Your assignment
Count the lines below with the string "remark" in them. Only the number should be given.

::: Extracted data

1. ZnHgSeTe [P3m1], constrained to the CdHgSeTe lattice: PET-OMat-S (machine-learned potential) stiffness matrix element C44 14.26 GPa, Poisson's ratio from the Hill-averaged bulk and shear moduli 0.271, longitudinal sound speed in the polycrystalline material 2.657 km/s, transverse elastic wave velocity in the polycrystal 1.490 km/s, θ<sub>D</sub> from elastic constants 153.2 K
2. Ta2VN3 [R32]: SevenNet-l3i5 (machine-learned potential) stiffness matrix element C44 115.4 GPa, Poisson's ratio from the Hill-averaged bulk and shear moduli 0.288, longitudinal sound speed in the polycrystalline material 5.921 km/s, transverse elastic wave velocity in the polycrystal 3.232 km/s, θ<sub>D</sub> from elastic constants 492.0 K
3. wurtzite CdS [P6<sub>3</sub>mc]: Stillinger-Weber (force field) stiffness matrix element C44 39.02 GPa, Poisson's ratio from the Hill-averaged bulk and shear moduli 0.222, longitudinal sound speed in the polycrystalline material 4.915 km/s, transverse elastic wave velocity in the polycrystal 2.939 km/s, θ<sub>D</sub> from elastic constants 331.9 K [measured: C44 14.9 GPa (hexagonal, single crystal, constant electric field), Poisson's ratio 0.38 (hexagonal, polycrystal, 293 K), longitudinal speed of sound 4.47 km/s, transverse speed of sound 1.8 km/s (hexagonal, point group 6mm, single crystal, shear mode), Debye temperature 215 K (hexagonal)]
4. CdAl<sub>4</sub>As<sub>4</sub>S [R3m]: PET-OMat-S (machine-learned potential) stiffness matrix element C44 30.04 GPa, Poisson's ratio from the Hill-averaged bulk and shear moduli 0.269, longitudinal sound speed in the polycrystalline material 5.353 km/s, transverse elastic wave velocity in the polycrystal 3.008 km/s, θ<sub>D</sub> from elastic constants 345.6 K
5. LuAl3C3 [P63/mmc], on the lattice of ScAl3C3: PET-MAD-S 1.6 (machine-learned potential) stiffness matrix element C44 165.6 GPa, Poisson's ratio from the Hill-averaged bulk and shear moduli 0.167, longitudinal sound speed in the polycrystalline material 7.969 km/s, transverse elastic wave velocity in the polycrystal 5.040 km/s, θ<sub>D</sub> from elastic constants 728.8 K
6. NiPd [P-6m2]: EAM (force field) stiffness matrix element C44 34.74 GPa, Poisson's ratio from the Hill-averaged bulk and shear moduli 0.363, longitudinal sound speed in the polycrystalline material 4.541 km/s, transverse elastic wave velocity in the polycrystal 2.103 km/s, θ<sub>D</sub> from elastic constants 297.9 K
7. Pt: PW91 stiffness matrix element C44 61.43 GPa, Poisson's ratio from the Hill-averaged bulk and shear moduli 0.399, longitudinal sound speed in the polycrystalline material 3.929 km/s, transverse elastic wave velocity in the polycrystal 1.610 km/s, θ<sub>D</sub> from elastic constants 216.4 K [measured: C44 76.5 GPa (single crystal, 300 K), Poisson's ratio 0.39 (298 K, annealed), longitudinal speed of sound 3.96 km/s (298 K), transverse speed of sound 1.713 km/s (298 K, quasi-isotropic), Debye temperature 240 K (fcc)]
8. IrNiSi<sub>4</sub> [R-3m]: PET-OMat-S (machine-learned potential) stiffness matrix element C44 37.32 GPa, Poisson's ratio from the Hill-averaged bulk and shear moduli 0.401, longitudinal sound speed in the polycrystalline material 5.394 km/s, transverse elastic wave velocity in the polycrystal 2.189 km/s, θ<sub>D</sub> from elastic constants 302.5 K
9. Li<sub>2</sub>TaSbO<sub>6</sub> [P4/m]: PET-OMat-S (machine-learned potential) stiffness matrix element C44 70.42 GPa
10. MoCoAl10 [R-3]: EAM (force field) (remark: doubtful: it relaxed to a cell whose proportions differ from the given one's by over 8%) stiffness matrix element C44 21.53 GPa
11. WMoGe<sub>2</sub>Si<sub>2</sub> [P4/mmm]: MACE-MPA-0 (machine-learned potential) stiffness matrix element C44 136.9 GPa, Poisson's ratio from the Hill-averaged bulk and shear moduli 0.197, longitudinal sound speed in the polycrystalline material 6.660 km/s, transverse elastic wave velocity in the polycrystal 4.091 km/s, θ<sub>D</sub> from elastic constants 550.8 K
12. Ta5Nb5Si6 [I-4]: MACE-MPA-0 (machine-learned potential) stiffness matrix element C44 134.9 GPa, Poisson's ratio from the Hill-averaged bulk and shear moduli 0.280, longitudinal sound speed in the polycrystalline material 6.614 km/s, transverse elastic wave velocity in the polycrystal 3.659 km/s, θ<sub>D</sub> from elastic constants 481.8 K
13. D022 TiAl<sub>3</sub> [I4/mmm]: PET-MAD-S 1.6 (machine-learned potential) stiffness matrix element C44 100.2 GPa, Poisson's ratio from the Hill-averaged bulk and shear moduli 0.157, longitudinal sound speed in the polycrystalline material 7.920 km/s, transverse elastic wave velocity in the polycrystal 5.052 km/s, θ<sub>D</sub> from elastic constants 660.9 K [measured: C44 92 GPa (tetragonal, single crystal), Poisson's ratio 0.18, Debye temperature 681 K (single crystal, 295 K, from elastic constants, ultrasonic velocities)]
14. TiWS<sub>3</sub>Se [P3m1]: GFN1-xTB (tight binding) stiffness matrix element C44 5.60 GPa, Poisson's ratio from the Hill-averaged bulk and shear moduli 0.324
15. LiPdGa<sub>2</sub> [Fm-3m], under 5 GPa pressure: rev-vdW-DF2 stiffness matrix element C44 73.87 GPa, Poisson's ratio from the Hill-averaged bulk and shear moduli 0.367
16. TiCo<sub>2</sub>Al<sub>2</sub> [I4/mmm]: EAM (force field) stiffness matrix element C44 55.04 GPa, Poisson's ratio from the Hill-averaged bulk and shear moduli 0.345, longitudinal sound speed in the polycrystalline material 5.366 km/s, transverse elastic wave velocity in the polycrystal 2.611 km/s, θ<sub>D</sub> from elastic constants 358.7 K
17. MgO [P6<sub>3</sub>mc], constrained to the ZnO lattice: SevenNet-l3i5 (machine-learned potential) stiffness matrix element C44 42.68 GPa, Poisson's ratio from the Hill-averaged bulk and shear moduli 0.314, longitudinal sound speed in the polycrystalline material 8.063 km/s, transverse elastic wave velocity in the polycrystal 4.196 km/s, θ<sub>D</sub> from elastic constants 604.0 K [measured: unstrained MgO (Fm-3m): longitudinal speed of sound 9.65 km/s (295 K, Voigt-Reuss-Hill average of measured elastic constants), Debye temperature 945 K (300 K, from elastic constants); unstrained MgO (rock salt, Fm-3m): Poisson's ratio 0.18 (293 K), transverse speed of sound 6.014 km/s (300 K, Hill average of single-crystal constants, ultrasonic pulse)]
18. LiInSe<sub>2</sub> [P3m1]: DFT (PBEsol) stiffness matrix element C44 7.91 GPa, Poisson's ratio from the Hill-averaged bulk and shear moduli 0.335, longitudinal sound speed in the polycrystalline material 3.199 km/s, transverse elastic wave velocity in the polycrystal 1.593 km/s, θ<sub>D</sub> from elastic constants 180.5 K [measured: LiInSe2 (Pna21): Debye temperature 265 K (calorimetric, adiabatic microcalorimetry from 2 K)]
19. Ni2InSb [Fm-3m]: DFT (PBEsol) stiffness matrix element C44 5.74 GPa, Poisson's ratio from the Hill-averaged bulk and shear moduli 0.465, longitudinal sound speed in the polycrystalline material 3.806 km/s, transverse elastic wave velocity in the polycrystal 0.972 km/s, θ<sub>D</sub> from elastic constants 132.1 K
20. KCuAs [P6<sub>3</sub>/mmc]: SevenNet-l3i5 (machine-learned potential) stiffness matrix element C44 11.03 GPa
21. InGaAs<sub>2</sub> [P3m1]: DFT (PBEsol) (remark: doubtful) stiffness matrix element C44 26.20 GPa, Poisson's ratio from the Hill-averaged bulk and shear moduli 0.285, theoretical Vickers hardness (H<sub>v</sub>, empirical model) 4.558 GPa, longitudinal sound speed in the polycrystalline material 4.291 km/s, transverse elastic wave velocity in the polycrystal 2.352 km/s, θ<sub>D</sub> from elastic constants 265.5 K
22. InGaP2 [P-4m2], on the lattice of InGaAs2: DFT (PBE) stiffness matrix element C44 37.81 GPa, Poisson's ratio from the Hill-averaged bulk and shear moduli 0.115, longitudinal sound speed in the polycrystalline material 4.389 km/s, transverse elastic wave velocity in the polycrystal 2.894 km/s, θ<sub>D</sub> from elastic constants 315.9 K
23. Mg<sub>2</sub>SnGeO<sub>6</sub> [R3]: rigid-ion Morse (force field) stiffness matrix element C44 84.34 GPa, Poisson's ratio from the Hill-averaged bulk and shear moduli 0.287, longitudinal sound speed in the polycrystalline material 7.402 km/s, transverse elastic wave velocity in the polycrystal 4.044 km/s, θ<sub>D</sub> from elastic constants 612.5 K
24. NaLaSbI [P4/mmm]: PET-OMat-S (machine-learned potential) stiffness matrix element C44 10.50 GPa, Poisson's ratio from the Hill-averaged bulk and shear moduli 0.285, longitudinal sound speed in the polycrystalline material 3.482 km/s, transverse elastic wave velocity in the polycrystal 1.909 km/s, θ<sub>D</sub> from elastic constants 193.3 K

::::::

Result
2